In order to ensure we've covered all bases, I'm suggesting you boot the enclosed TLVC image in your QEMU version without the new options. It should deliver erratic results. If not, there is still a rabbit at large.

fd1440.img.zip

Thanks for the updated code, I'll adapt it right away - and test. As you've seen I've added a hptimer setting to /bootopts as a fast way (no recompile) when timing various kernel elements. Obviously - I got tired of recompiles.

Different, but related: How do you suggest we add a microsecond exact delay loop using this code?

Finally - indeed, the cork hasn't only been popped, the contents have already been consumed! Again - congrats and thanks for an interesting journey.

ghaerr commented 3 months ago

I'm suggesting you boot the enclosed TLVC image in your QEMU version without the new options. It should deliver erratic results. If not, there is still a rabbit at large.

I'm not quite sure what this is testing, but here are the results without the HVF option:

hptimer 10000: 959.510us (1145)
hptimer 1000: 185.198us (221)
hptimer 100: 11.732us (14)

hptimer 10000: 722.356us (862)
hptimer 1000: 138.270us (165)
hptimer 100: 15.922us (19)

hptimer 10000: 1.935ms (2310)
hptimer 1000: 147.488us (176)
hptimer 100: 20.112us (24)

The 10000 timer seems erratic, the others not.

Running with the HVF option:

hptimer 10000: 42.096ms (50235)
hptimer 1000: 5.674ms (6771)
hptimer 100: 508.666us (607)

hptimer 10000: 0us (0)
hptimer 1000: 5.205ms (6212)
hptimer 100: 536.320us (640)

hptimer 10000: 0us (0)
hptimer 1000: 7.262ms (8667)
hptimer 100: 739.116us (882)

These seem less erratic, but obviously the 10000 test is overflowing the 59660 limit.

I do, however, suggest you upgrade to a more recent version

I'm looking at doing that using homebrew but have found various statements from people finding QEMU not working at all after an update. Combined with not knowing what version I'll be getting and Catalina not supported anymore by homebrew, I may just leave well enough alone for the time being 🤷‍♂️.

How do you suggest we add a microsecond exact delay loop using this code?

Getting a true precision delay loop to microsecond accuracy will be hard, given what we've learned with the various huge speed differences between processors, the need to disable interrupts in a driver for accuracy (bad!), and while executing the setup code required for the actual timing.
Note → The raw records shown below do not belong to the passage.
Q: What does vdW-DF2 give for the (001) surface of TaSTe (I-4m2) (5.2 Å film) (remark: doubtful: it includes the strain energy of another functional's geometry)?
A: The surface energy per unit area is 0.21 J m⁻².

Q: What does DFT-PBEsol give for a (010) slab of NiCoGeSi (Pmc2$_{1}$) (5.8 Å film)?
A: The surface energy per unit area is 2.29 J m⁻².

Task: estimate the DFT (r2SCAN) result for a (10$\bar{1}$0) slab of MoN (P6$_{3}$/mmc) (9.8 Å film) (remark: doubtful: it includes the strain energy of another functional's geometry).
Answer: surface energy per unit area 2.16 J m⁻²

Task: estimate the SevenNet-0 (machine-learned potential) result for a (100) slab of MnLaAs (P4/nmm) (4.0 Å film).
Answer: surface energy per unit area 0.82 J m⁻²

Q: What does DFT-PBE give for a (11$\bar{2}$0) slab of CdPbTe$_{2}$ (R$\bar{3}$m) (6.6 Å film) (remark: doubtful: it includes the strain energy of another functional's geometry)?
A: The surface energy per unit area is 0.31 J m⁻².

In the lab, the (110) surface of InP (F-43m) shows a surface energy of 0.86 J/m² ((110) face, fracture surface energy).
Task: estimate the PET-OMAD-S (machine-learned potential) result for a (110) slab of cubic InP (F$\bar{4}$3m) (8.4 Å film).
Answer: surface energy per unit area 0.69 J m⁻²

Task: estimate the DFT (r2SCAN) result for a (11$\bar{2}$0) slab of Al$_{2}$GaP$_{2}$As (P3m1) (5.9 Å film) (remark: doubtful: it includes the strain energy of another functional's geometry).
Answer: surface energy per unit area 0.97 J m⁻²

Experiment gives Pd (fcc, Fm-3m) a mean surface energy of 2.1 J/m².
Task: estimate the rSCAN result for the (10-10) surface of dhcp Pd (P63/mmc) (9.5 Å film) (remark: doubtful: it includes the strain energy of another functional's geometry).
Answer: surface energy per unit area 1.58 J m⁻²

Task: estimate the DFT (r2SCAN) result for a (100) slab of Sn$_{6}$CuAu$_{5}$ (C2/m) (13.2 Å film) (remark: doubtful: it includes the strain energy of another functional's geometry).
Answer: surface energy per unit area 0.69 J m⁻²

Task: estimate the DFT-PBE result for a (11$\bar{2}$0) slab of In$_{2}$SrAs$_{2}$ (P6$_{3}$/mmc) (8.6 Å film).
Answer: surface energy per unit area 0.61 J m⁻²

Q: What does DFT-PBEsol give for a (010) slab of příbramite (CuSbSe$_{2}$) (10.1 Å film) (remark: doubtful: it includes the strain energy of another functional's geometry)?
A: The surface energy per unit area is 0.44 J m⁻².

Task: estimate the PBE+D3 result for the (11-20) surface of CdZn3O4 (P3m1) (8.2 Å film) (remark: doubtful: it includes the strain energy of another functional's geometry).
Answer: surface energy per unit area 1.03 J m⁻²

Q: What does SevenNet-l3i5 (machine-learned potential) give for a (110) slab of L21 SnCo$_{2}$Ti (4.3 Å film)?
A: The surface energy per unit area is 1.22 J m⁻².

Q: What does DFT-PBEsol give for a (10$\bar{1}$0) slab of Zn$_{2}$MgCd$_{3}$O$_{6}$ (P31m) (15.2 Å film)?
A: The surface energy per unit area is 0.72 J m⁻².

Q: What does MACE-MPA-0 (machine-learned potential) give for a (11$\bar{2}$0) slab of 2H delafossite GaCuO$_{2}$ (4.5 Å film)?
A: The surface energy per unit area is 0.95 J m⁻².

Q: What does MACE-MPA-0 (machine-learned potential) give for the (10-11) surface of FePt2Ni2 (R-3m) (6.9 Å film)?
A: The surface energy per unit area is 2.10 J m⁻².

{"formula": "YNi₄Sn", "sg": "Cmmm", "xc": "PET-OMat-S (machine-learned potential)", "lowest zone-center optical phonon frequency (negative if imaginary) [cm⁻¹]": 79.20}
{"formula": "FeCd₂Ag", "sg": "P4/mmm", "xc": "DFT (PBEsol)", "net spin moment [μB/atom]": 0.6}
{"formula": "Co₄Pt", "sg": "Immm", "xc": "DFT (LDA)", "remark": "doubtful: it includes the strain energy of another functional's geometry", "E_f [eV per atom]": 0.0}
{"formula": "BaAu₂O₄", "sg": "I4₁/a", "xc": "r²SCAN+D3(BJ)", "E_f [eV per atom]": -1.2}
compound, space group, functional, effective valence band density of states (300 K) [cm^-3], valence-band separation E_v1 − E_v2 within the VBM spin channel [eV], splitting between the highest spin-up and highest spin-down valence states [eV]
CuMnCl6, C2/m, r²SCAN+U+rVV10, 2.3e+20, 0.48, 0.37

DFT results

## Zn4CdMgS6 (space group #25)
r2SCAN results
mean atomic volume: 21.0 Å^3/atom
Computed values

compound	symmetry	system	experiment	theory	E_vac − E_VBM [eV]
BeSnAsP	I212121	(1 1 0) surface plane, outermost layer As, subsurface BeSn, from the bulk band edges	-	DFT (r2SCAN)	5.2
Ba2Cu(PO4)2	C2/m	(1 0 0) surface plane, outermost layer a half layer of Cu, subsurface O, from the bulk band edges	-	hybrid DFT (HSE06)	7.5
Ni3Fe4(PO4)6	P-1	(0 1 0) surface plane, outermost layer a half layer of O, subsurface a half layer of O and FeO, from the bulk band edges	-	hybrid DFT (HSE06)	8.4
Sc2W3O12	Pbcn	(0 1 0) surface plane, outermost layer 4 O, subsurface W and 2 W, from the bulk band edges	-	hybrid DFT (HSE06)	11.0
TcSbO2F8	P21/c	(010) surface, ending in O (out of SbOF2) over F, Tc, half a plane of O2F2, 2 F, 2 F, SbF2 (out of SbOF2) and SbOF2, from the bulk band edges	-	hybrid DFT (HSE06)	10.1
AgFe2Mo3O12	P-1	(0 0 1) surface plane, outermost layer 2 O, subsurface O and FeO, from the bulk band edges	-	r²SCAN+U	5.5
PdSiSe3	C2/m	(2 0 -1) surface plane, outermost layer Se, subsurface Pd, from the bulk band edges	-	r²SCAN+rVV10	5.8
Sb2Se3	C2/m	(201) surface, ending in Se over Se, Sb, Sb and Se, from the bulk band edges	Sb2Se3 (orthorhombic, Pbnm setting, Pnma): ionisation energy = 5.13 eV ((100) face, XPS valence band edge and secondary electron cut-off)	hybrid DFT (HSE06)	5.5
Ca3SeS2	P-3m1	(10-11) surface plane, outermost layer a half layer of Ca, subsurface S, Ca and Se, from the bulk band edges	-	DFT (r2SCAN)	4.6
La2BiCuS5	Pnma	(101) surface, ending in LaS over Bi, from the bulk band edges	-	hybrid DFT (HSE06)	5.5
MgNi2O4	I41/a	(1 1 0) surface plane, outermost layer Mg, subsurface O, from the bulk band edges	-	DFT (r2SCAN)	4.3
CuCdVO4	Cmcm	(1 1 1) surface plane, outermost layer a half layer of Cd, subsurface O, from the bulk band edges	-	DFT (r2SCAN)	5.0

compound	symmetry	system	functional	result
InGaSeTe	R3m	-1.5% biaxial strain in the (0001) plane	PBE+D3(BJ)	softest optical mode frequency at q = 0 (negative if unstable) 41.45 1/cm
HfRhGe	P6̄2m	at 4 GPa	DFT (PBEsol)	volume per atom 15.7 Å^3/atom
Li₂MgSn	P6₃/mmc	on the lattice of Li2MgPb	PET-MAD-S 1.6 (machine-learned potential)	polycrystalline shear modulus in the Voigt-Reuss-Hill approximation 19.91 GPa; aggregate Young's modulus Y (VRH) 47.78 GPa; C11 76.58 GPa; C12 26.00 GPa; C13 -0.39 GPa; C33 49.42 GPa
VW₂MoSi₈	P2/m	-	DFT-LDA	electronic DOS in a window of about ±0.4 eV centered on the Fermi energy 0.253 states/eV per atom
Co₂Cu₃Al₂	R3m	-	EAM (force field)	softest optical mode frequency at q = 0 (negative if unstable) 37.53 1/cm
Ba2SrTi3O9	Cmmm	-	MACE-MPA-0 (machine-learned potential)	softest optical mode frequency at q = 0 (negative if unstable) -200.6 1/cm
NaAgNb2O6	R3	-	GW (G0W0@PBE)	theoretical electronic band gap 3.48 eV
Ti₆GaPb	P6̄m2	+3% uniaxial strain along [11-20]	DFT (r2SCAN)	volume per atom 17.5 Å^3/atom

DFT results

monoclinic Mn$_{3}$LiNaO$_{6}$ in #5 / PBE+U / maximum atom-resolved spin moment 3.804 μB
tetragonal Al$_{2}$CoRu in #123 / PBE / V/N 13 A^3/atom
tetragonal TiBaO$_{3}$, biaxially strained by +1% in the (001) plane / PBEsol / lattice strain Δd/d$_{0}$ of the (001) planes -1.143 %
zinc-blende BP in F-43m / PBEsol / calculated density 3.003 g cm⁻³ / average nearest-neighbour interatomic distance 1.958 Å / unit-cell parameter a 4.521 Å / minimum distance from B to any other atom 1.958 Å; vs expt.: density 2.9 g/cm³, a = 4.537 Å (zinc blende)
MgZn2O3 in P3m1 / r2SCAN (remark: doubtful) / reciprocal of the direction-averaged inverse hole effective mass 0.732 m₀
trigonal W$_{2}$Ta$_{2}$Se$_{5}$Te$_{3}$ in #156, biaxially strained by +4.5% in the (0001) plane / rev-vdW-DF2 / lattice strain Δd/d$_{0}$ of the (0001) planes -2.033 %
cubic BiAgRbCsCl$_{6}$ in #216 / MACE-MPA-0 (machine-learned potential) / V/N 33 A^3/atom
orthorhombic MoNb$_{3}$Se$_{8}$ in #25, ε$_{biax}$ = +3% in the (010) plane, all other strains zero / r2SCAN (remark: doubtful: it includes the strain energy of another functional's geometry) / E$_{strained}$ − E$_{unstrained}$ 1.981 meV atom⁻¹
orthorhombic Al$_{9}$TiTa$_{2}$ in #69 / PBE / E$_{form}$ -0.4 eV per atom
orthorhombic TaW$_{2}$Si$_{6}$ in #69 / PBE+rVV10L / V/N 14 A^3/atom
monoclinic TiSc$_{2}$SiO$_{7}$ in #8, uniaxial strain ε = -0.5% along [100] / PBEsol / V/N 12 A^3/atom
Ba1 Ca1 O6 Sn2 in P4/mmm / HSE06@PBE / computed direct gap E$_{g}$,dir 3.780 eV
orthorhombic AuKS in #63, uniaxial strain ε = -2.4% along [001] / AM05 / reciprocal of the direction-averaged inverse hole effective mass 0.880 m₀
hexagonal TiO$_{2}$ in #180 / LAK / computed E$_{gap}$ 4.1 eV; vs expt.: TiO2 (anatase, I41/amd): band gap 3.2 eV
cubic Si in #221 / LDA / bulk elastic modulus 109 GPa; vs expt.: Si (Fd-3m): bulk modulus 99 GPa (experimental reference value)
rhombohedral Bi$_{7}$Pt$_{4}$Sb in #146, shear strain of +1.8% between the [1$\bar{1}$00] and [11$\bar{2}$0] directions / SevenNet-l3i5 (machine-learned potential) / E$_{strained}$ − E$_{unstrained}$ 0.359 meV atom⁻¹ / tangential stress 0.245 GPa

The idea would be to calculate the number of 8254 PIT countdowns (= 0.838us pdiffs) needed by first dividing the microseconds wanted by 0.838. Then reading the current countdown, taking into account wraps, until the count difference >= pdiffs. Dividing by 0.838 will have to be done as multiplying the microseconds by 1000 first, then dividing by 838. This should be able to be done with a single 16x16=32 multiply and 32/16 divide, but I'm not sure how to take into account the execution of the MUL/DIV instruction timings into the equation, unless the timeout is a constant and can be pre-calculated. I suppose the cycles counts of each the setup instructions could be calculated for 8086/286/386+ and then subtracted from the required microseconds requested based on the running cputype.

What would an accurate delay like this be required for?